On Tue, 15 Sep 2015, Matt Stevenson wrote:

That model of plugins / support bolt ons sure adds up Simon as you say. $70
per hour for just chat support.
Seeing this with model emerging more on ʽnot so freeʼ hidden costs
throughout some sites.
Even freepbx wants $150 for 1 hour.
We found similar with WHMCS and support + modules.

So we may need to shop around as we are looking for pbx that will support
home workers a small team under 10 people.

Be good to hear experiences of this.

I've thought about open sourcing my own (asterisk based) PBX solution - however the down-side is that people would want hand-holding during the install then even more help to keep it going - so the only way to sustain this would be to charge for support... Them it's no different from the above.

So you get what you pay for...

There are many hosted PBX solutions out there.
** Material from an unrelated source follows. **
DFT results

At the GGA-PBEsol level, SiO2 in I41/amd (remark: doubtful: it includes the strain energy of another functional's geometry) shows a formation energy per atom of -2.73 eV per atom. Experiment gives SiO2 (cristobalite) a formation enthalpy of -909.5 kJ/mol, or -3.142 eV/atom (298 K). At the GGA-PBEsol level, a sheet of ZrS$_{2}$ shows a lowest optical phonon frequency at Γ (imaginary shown as negative) of 158.6 cm^-1. According to r2SCAN meta-GGA, orthorhombic SnMgSSe in #25 (at the lattice parameters of PbMgSSe) (remark: doubtful) has a harmonic average of the effective mass of holes over crystal directions of 0.503 mₑ. According to GGA-PBEsol, monoclinic Y$_{2}$SiGeO$_{7}$ in #8 (-2% axial strain in the [010] direction) has a volume per atom of 13.4 Å³ per atom. According to GGA-PBEsol, rhombohedral ordered Cr$_{2}$S$_{1.5}$Se$_{1.5}$ in #146 (-0.8% axial strain in the [0001] direction) has a net magnetization of 0.00 μ_B/atom. At the HSE06@PBE level, Sn3GeO8 in Immm (+1.5% biaxial strain in the (100) plane, other dimensions held) shows a calculated band-gap energy of 2.50 eV. At the PBE+D3(BJ) level, monoclinic SnGeSiN$_{4}$ in #6 (uniaxial strain ∥ [100]: +1%, transverse dimensions constant) shows an electron effective mass m* of 0.29 mₑ. At the GGA-PBEsol level, L21 Co$_{2}$MnGe shows a formation energy per atom of -0.26 eV per atom. When Co2MnGe (Fm-3m) is measured, the formation enthalpy is -127 kJ/mol (give or take 0.031, at 298 K, by direct synthesis calorimetry). At the GGA-PBE level, CdSiTe2 in P-6m2 (remark: doubtful) shows a DOS within ~0.2 eV of E$_{F}$ of 0.208 states/eV per atom. According to r2SCAN meta-GGA, spinel CuV$_{2}$S$_{4}$ (at p = 6 GPa) has a net magnetization of 0.43 μ_B/atom. According to GGA-PBE, tetragonal ScNbO$_{4}$ in #115 (at p = 12 GPa) has a harmonic average of the effective mass of holes over crystal directions of 1.115 mₑ. According to PBEsol+D3(BJ), CuPt-ordered InAs$_{0.5}$Sb$_{0.5}$ in #160 has a volume per atom of 30.1 Å³ per atom. According to GGA-PBEsol, omeiite (OsAs2) in Pnnm has a volume per atom of 16.8 Å³ per atom. In the lab, it shows a volume of 16.66 Å³/atom (298 K, diffraction). According to MACE-MPA-0 (machine-learned potential), monoclinic YAlO$_{3}$ in #8 (remark: without LO-TO splitting) has a highest optical phonon frequency at Γ of 724 cm^-1. According to LAK, hexagonal InGaO$_{3}$ has an electron effective mass m* of 0.24 mₑ. According to PET-MAD-S 1.6 (machine-learned potential), trigonal Sn$_{2}$SiGe$_{3}$ in #156 (+1% biaxial strain parallel to (0001)) has a volume per atom of 26.7 Å³ per atom. At the PET-OMAD-S (machine-learned potential) level, orthorhombic MgHfTa$_{2}$ in #25 (at p = 8 GPa) shows a volume per atom of 17.9 Å³ per atom. According to GGA-PBEsol, monoclinic PtNi$_{3}$Si$_{4}$ in #6 (under biaxial strain of -2.4% in the (001) plane, other dimensions fixed) (remark: doubtful: the average over energy may be far from the value at the Fermi level itself, and can even change the other way) has a DOS within ~0.4 eV of E$_{F}$ of 0.269 states/eV per atom. At the DFT-LDA level, alpha-Tl shows a bulk resistivity × MFP, c direction of 8.514 10⁻¹⁶ Ω m². At the PET-OMAD-S (machine-learned potential) level, 4H-SnS$_{2}$ (remark: doubtful: it includes the strain energy of another functional's geometry) shows a formation energy per atom of -0.44 eV per atom. In the lab, SnS2 (P-3m1) shows a formation enthalpy of -153.6 kJ/mol (298 K). At the PBE+D3(BJ) level, monoclinic TaWSe$_{4}$ in #12 shows a unit-cell parameter a of 25.93 Å, a unit-cell edge length b of 3.355 Å, a length of lattice vector c of 5.811 Å, a crystal density of 9.174 g/cm^3, an average distance from each atom to its closest neighbor of 2.552 Å and a cell angle beta (conventional cell) of 102.9 °. Measurements on W0.50Ta0.50Se2 (alloy, CdCl2 type, R-3m) find a density of 8.999 g/cm³ (powder, X-ray density). According to GGA-PBE, a sheet of HfSe$_{2}$ (remark: without LO-TO splitting) has a highest optical phonon frequency at Γ of 226 cm^-1. According to GGA-PBE, trigonal ordered Hg$_{0.5}$Cd$_{0.5}$Se in #156 (at p = 1 GPa) has a volumetric change of -2.143 %. According to GGA-PBEsol, A15 V$_{3}$Ga (at p = 8 GPa) has a D(E$_{F}$) of 2.022 states/eV per atom. According to PET-OMAD-S+D3(BJ) (machine-learned potential), hexagonal ordered In$_{0.5}$Ga$_{0.5}$Te in #187 (+0.8% biaxial strain parallel to (0001)) has an energy relative to the unstrained structure of 0.953 meV atom⁻¹ and an average in-plane stress (σ$_{xx}$ + σ$_{yy}$)/2 (tensile > 0) of 0.611 GPa. According to GGA-PBE, Co4MgGe in P-6m2 has a unit-cell parameter a of 4.140 Å, a length of lattice vector c of 4.908 Å, a crystal density of 7.583 g/cm^3, an average distance from each atom to its closest neighbor of 2.404 Å, a minimum first-shell coordination distance d$_{min}$ of Ge of 2.390 Å and a maximum distance from Ge to its first-shell neighbors of 2.682 Å. At the LAK level, trigonal In$_{2}$Al$_{4}$N$_{3}$Sb$_{3}$ in #156 (at p = 2 GPa) shows a DOS within ~0.4 eV of E$_{F}$ of 0.243 states/eV per atom. At the r2SCAN meta-GGA level, tetragonal YCd$_{4}$BiO$_{4}$ in #123 shows a bulk modulus B$_{0}$ of 83 GPa. According to GGA-PBEsol, rhombohedral CoNiO$_{2}$ in #166 (-2.4% biaxial strain parallel to (11-20)) has a DOS within ~0.2 eV of E$_{F}$ of 0.741 states/eV per atom, a mean magnitude of the group velocity on the Fermi surface of 1.136 10⁵ m/s, a spin polarisation of the electronic states near the Fermi level of -98.77 % and a largest atomic spin magnetic moment of 2.354 μ_B. According to PBE+D3(BJ), TiSn2SSe5 in P3m1 (+3% uniaxial strain along [11-20]) has an energy relative to the unstrained structure of 5.315 meV atom⁻¹ and a uniaxial stress (+ tensile, − compressive) of 2.605 GPa. At the PBEsol+U level, tetragonal SrMn$_{2}$BiO$_{6}$ in #107 (-3.6% axial strain in the [100] direction) shows a net magnetization of 0.70 μ_B/atom. At the PET-MAD-S 1.6 (machine-learned potential) level, α-GeTe in #160 (+1% axial strain in the [11-20] direction) (remark: without LO-TO splitting) shows a highest optical phonon frequency at Γ of 147 cm^-1. Experimentally, unstrained GeTe (rhombohedral ferroelectric, R3m) has a highest zone-centre phonon of 127 cm⁻¹ (Raman scattering).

You just need to find one that's affordable for you - and allows you to choose your own outgoing and incoming SIP providers. (if you want that)

Or just rent an amazon VPS and put freePBX on it...

But first; google sipvicious

All PBXs on the internet get hit by thieves trying to break into them with the intention to steal your precious VoIP call minutes (which translates to money) I've seen sipvicious attacks last for days and days - and while you can firewall them off, older versions of sv do not stop - they still send packets into you and if you have to pay for that, then you have to pay for that. I've seen ADSL lines maxed out for days and days and the end-users having to pay for line top-ups (on quality data limited services)

A PBX to support 10 people using asterisk can be run on a P100. I benchmarked mine at 200 extensions and 100 concurrent calls and that wasn't an issue on a VIA 1GHz processor. (It degraded non-linearly after about 120 concurrent calls)

Transcoding needs cpu cycles (so don't do it, but do be aware than Asterisk likes to transcode to GSM when recording calls & voicemail unless told otherwise) but pushing packets round doesn't - but does need a good Ethernet system (so don't use a Pi for anything other than trivial use) One VoIP call is 50 packets per second in and 50 pps out. A PBX needs to handle 2 "legs" (pbx to phone and pbx to SIP provider) so effectively 2 calls per single call - that's an immediate load of 200 packets per second (160 byte packets + IP overhead) There are ways to hairpin SIP provider directly to handset - and SIP was designed to do just that, however NAT gets very much in the way of that unless you want to spend a lot of time & money fixing it.